|Philippine President Benigno Aquino is flanked by Senate President Juan Ponce Enrile and House Speaker Feliciano Belmonte as they stand in prayer during his third State of the Nation Address at the House of Representatives in Quezon City, Metro Manila July 23, 2012. (Cheryl Ravelo/REUTERS)
TORONTO - A former high-ranking intelligence officer in the Philippines army is fighting to stay in Canada, claiming he will be killed by a terror group if sent back home.
Ernie Villegas Lumocso was a former sergeant and team leader in the Intelligence Service of the Armed Forces of the Philippines (ISAP), who arrived here to study English in 2007 as part of military training program.
He is accused of taking part in crimes against humanity.
Lumocso, who once lived in Toronto but now resides in Montreal, filed an unsuccessful refugee claim and subsequent appeal to the Federal Court of Canada that was dismissed on July 20.
Federal immigration officials alleged the former soldier and radio operator "had participated, as an accomplice, in crimes against humanity committed by the Armed Forces of the Philippines (AFP)."
Lumocso argued he faces death from members of a Abu Sayyaf separatist group for the 2003 arrest of their leader, Galib Andang, who is also known as "Commander Robot."
Comrades gave the military commander the nickname after Andang managed to walk around and fire his weapon despite suffering chest wounds in a battle. Lumocso was awarded that country's prestigious Distinguished Conduct Star Award for the arrest.
"The Board (Immigration and Refugee Board) found that serious grounds exist by which to consider the applicant had participated in crimes against humanity as an accomplice during his military service," Mr. Justice Michel Shore said in a decision.
Court heard the AFP had been fighting the Communist Party of the Philippines, the New People's Army and Muslim secessionists in Mindanao.
The court rejected Lumocso's argument that the human rights violations were committed by communists and Abu Sayyaf and not the AFP.

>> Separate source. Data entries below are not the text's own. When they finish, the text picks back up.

Relaxed structures: Fe5Co4Pt2Ni3

A uniaxial stress strained Fe5Co4Pt2Ni3 along [001]. Positive strain is tensile. The atoms and the rest of the lattice relaxed, so that the only stress is the imposed one.

Fe5Co4Pt2Ni3 (P4mm), -3% uniaxial strain along [001], spin-polarized, relaxed in PBE (VASP):
{"group": "P4mm", "cell": {"a": 2.922, "c": 19.673}, "sites": [["Co", "1b", 0.5, 0.5, 0.079], ["Co", "1b", 0.5, 0.5, 0.5046], ["Co", "1b", 0.5, 0.5, 0.6436], ["Co", "1b", 0.5, 0.5, 0.9114], ["Fe", "1a", 0, 0, 0.1441], ["Fe", "1a", 0, 0, 0.4345], ["Fe", "1a", 0, 0, 0.5737], ["Fe", "1a", 0, 0, 0.7114], ["Fe", "1a", 0, 0, 0.8501], ["Ni", "1b", 0.5, 0.5, 0.2092], ["Ni", "1b", 0.5, 0.5, 0.3724], ["Ni", "1b", 0.5, 0.5, 0.7795], ["Pt", "1a", 0, 0, 0.2907], ["Pt", "1a", 0, 0, 0.9956]]}

Fe5Co4Pt2Ni3 (P4mm), -1.5% uniaxial strain along [001], spin-polarized, relaxed in PBE (VASP):
{"group": "P4mm", "cell": {"a": 2.903, "c": 19.978}, "sites": [["Co", "1b", 0.5, 0.5, 0.079], ["Co", "1b", 0.5, 0.5, 0.5049], ["Co", "1b", 0.5, 0.5, 0.6435], ["Co", "1b", 0.5, 0.5, 0.9111], ["Fe", "1a", 0, 0, 0.144], ["Fe", "1a", 0, 0, 0.4351], ["Fe", "1a", 0, 0, 0.5738], ["Fe", "1a", 0, 0, 0.7111], ["Fe", "1a", 0, 0, 0.8497], ["Ni", "1b", 0.5, 0.5, 0.209], ["Ni", "1b", 0.5, 0.5, 0.373], ["Ni", "1b", 0.5, 0.5, 0.7793], ["Pt", "1a", 0, 0, 0.291], ["Pt", "1a", 0, 0, 0.9955]]}

Fe5Co4Pt2Ni3 (P4mm), +1.5% uniaxial strain along [001], spin-polarized, relaxed in PBE (VASP):
{"group": "P4mm", "cell": {"a": 2.867, "c": 20.586}, "sites": [["Co", "1b", 0.5, 0.5, 0.079], ["Co", "1b", 0.5, 0.5, 0.5055], ["Co", "1b", 0.5, 0.5, 0.6431], ["Co", "1b", 0.5, 0.5, 0.9108], ["Fe", "1a", 0, 0, 0.1437], ["Fe", "1a", 0, 0, 0.4364], ["Fe", "1a", 0, 0, 0.574], ["Fe", "1a", 0, 0, 0.7102], ["Fe", "1a", 0, 0, 0.8489], ["Ni", "1b", 0.5, 0.5, 0.2089], ["Ni", "1b", 0.5, 0.5, 0.3739], ["Ni", "1b", 0.5, 0.5, 0.779], ["Pt", "1a", 0, 0, 0.2915], ["Pt", "1a", 0, 0, 0.9952]]}

Fe5Co4Pt2Ni3 (P4mm), +3% uniaxial strain along [001], spin-polarized, relaxed in PBE (VASP):
{"group": "P4mm", "cell": {"a": 2.848, "c": 20.89}, "sites": [["Co", "1b", 0.5, 0.5, 0.0789], ["Co", "1b", 0.5, 0.5, 0.5057], ["Co", "1b", 0.5, 0.5, 0.6428], ["Co", "1b", 0.5, 0.5, 0.9108], ["Fe", "1a", 0, 0, 0.1435], ["Fe", "1a", 0, 0, 0.4371], ["Fe", "1a", 0, 0, 0.574], ["Fe", "1a", 0, 0, 0.7098], ["Fe", "1a", 0, 0, 0.8486], ["Ni", "1b", 0.5, 0.5, 0.2089], ["Ni", "1b", 0.5, 0.5, 0.3742], ["Ni", "1b", 0.5, 0.5, 0.7789], ["Pt", "1a", 0, 0, 0.2916], ["Pt", "1a", 0, 0, 0.9951]]}

Fe5Co4Pt2Ni3 (P4mm), +3% uniaxial strain along [001], other dimensions held, spin-polarized, relaxed in PBE (VASP):
{"group": "P4mm", "cell": {"a": 2.885, "c": 20.89}, "sites": [["Co", "1b", 0.5, 0.5, 0.079], ["Co", "1b", 0.5, 0.5, 0.5054], ["Co", "1b", 0.5, 0.5, 0.6429], ["Co", "1b", 0.5, 0.5, 0.9109], ["Fe", "1a", 0, 0, 0.1437], ["Fe", "1a", 0, 0, 0.4364], ["Fe", "1a", 0, 0, 0.5738], ["Fe", "1a", 0, 0, 0.71], ["Fe", "1a", 0, 0, 0.8491], ["Ni", "1b", 0.5, 0.5, 0.2089], ["Ni", "1b", 0.5, 0.5, 0.374], ["Ni", "1b", 0.5, 0.5, 0.779], ["Pt", "1a", 0, 0, 0.2915], ["Pt", "1a", 0, 0, 0.9953]]}
Relaxed structures: Tl3PO4

In Tl3PO4, a fraction x of the P atoms was replaced by As. Every composition used one cell of 16 atoms with 2 of these sites, and the atoms and the lattice relaxed.

Tl6AsPO8 (P3), relaxed in r2SCAN (doubtful: two programs disagree under PBEsol):
{"group": "P3", "cell": {"a": 8.638, "c": 5.142}, "sites": [["As", "1b", "1/3", "2/3", 0.4879], ["O", "1b", "1/3", "2/3", 0.1544], ["O", "1c", "2/3", "1/3", 0.6899], ["O", "3d", 0.1226, 0.5223, 0.5884], ["O", "3d", 0.54, 0.3994, 0.09], ["P", "1c", "2/3", "1/3", 0.9946], ["Tl", "3d", 0.0837, 0.3565, 0.0064], ["Tl", "3d", 0.3655, 0.2702, 0.5048]]}

Tl6AsPO8 (P3), relaxed in PBEsol (doubtful: two programs disagree under PBEsol):
{"group": "P3", "cell": {"a": 8.553, "c": 5.115}, "sites": [["As", "1b", "1/3", "2/3", 0.4866], ["O", "1b", "1/3", "2/3", 0.1488], ["O", "1c", "2/3", "1/3", 0.6843], ["O", "3d", 0.12, 0.5152, 0.5858], ["O", "3d", 0.5328, 0.394, 0.0876], ["P", "1c", "2/3", "1/3", 0.9926], ["Tl", "3d", 0.0805, 0.3538, 0.0117], ["Tl", "3d", 0.3622, 0.2698, 0.5093]]}
Relaxed structures: Ba2HfZrO6

In Ba2HfZrO6, one O atom in 18 (next to 2 Zr) was replaced by F or P. All runs used one cell of 30 atoms, in which the atoms and the lattice relaxed.

F substituting for O (next to 2 Zr) in Ba2HfZrO6 (P4/mmm), 1 in 18, spin-polarized, relaxed in PBE (VASP):
{"group": "C2/m", "cell": {"a": 11.977, "b": 8.426, "c": 9.449, "beta": 108.05}, "sites": [["Ba", "4e", 0.25, 0.25, 0], ["Ba", "8j", 0.0825, 0.2517, 0.3307], ["F", "2c", 0, 0, 0.5], ["Hf", "2a", 0, 0, 0], ["Hf", "4i", 0.1664, 0.5, 0.6664], ["O", "2d", 0, 0.5, 0.5], ["O", "4g", 0, 0.2486, 0], ["O", "4i", 0.0802, 0, 0.83], ["O", "4i", 0.0833, 0.5, 0.8313], ["O", "4i", 0.1659, 0.5, 0.1667], ["O", "4i", 0.1677, 0, 0.1653], ["O", "4i", 0.2473, 0, 0.4974], ["O", "8j", 0.1642, 0.2496, 0.6638], ["Zr", "2b", 0, 0.5, 0], ["Zr", "4i", 0.1763, 0, 0.6757]]}

P substituting for O (next to 2 Zr) in Ba2HfZrO6 (P4/mmm), 1 in 18, spin-polarized, relaxed in PBE (VASP):
{"group": "C2/m", "cell": {"a": 12.21, "b": 8.422, "c": 9.538, "beta": 106.16}, "sites": [["Ba", "4e", 0.25, 0.25, 0], ["Ba", "8j", 0.0801, 0.2569, 0.323], ["Hf", "2a", 0, 0, 0], ["Hf", "4i", 0.1679, 0.5, 0.6621], ["O", "2d", 0, 0.5, 0.5], ["O", "4g", 0, 0.2486, 0], ["O", "4i", 0.0823, 0.5, 0.8285], ["O", "4i", 0.1011, 0, 0.8556], ["O", "4i", 0.1586, 0.5, 0.1528], ["O", "4i", 0.1607, 0, 0.1795], ["O", "4i", 0.2277, 0.5, 0.4787], ["O", "8j", 0.1768, 0.2511, 0.6773], ["P", "2c", 0, 0, 0.5], ["Zr", "2b", 0, 0.5, 0], ["Zr", "4i", 0.1879, 0, 0.6884]]}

"He (Lumocso) was an active member of the intelligence in the global war against the Abu Sayyaf terrorist group conducted by the AFP," Shore said. "The applicant had actively been involved as an intelligence official and had acted with wilful blindness."
Court heard Lumocso had opportunities to leave AFP and didn't. He even "wore his military uniform" to immigration hearings in Canada.
"Remaining in an organization in a leadership position with knowledge that the organization was responsible for crimes against humanity may constitute complicity," Shore wrote.
Philippines human rights activists have documented dozens of alleged cases in which AFP officers beat and tortured people. No date has been set for Lumocso's deportation.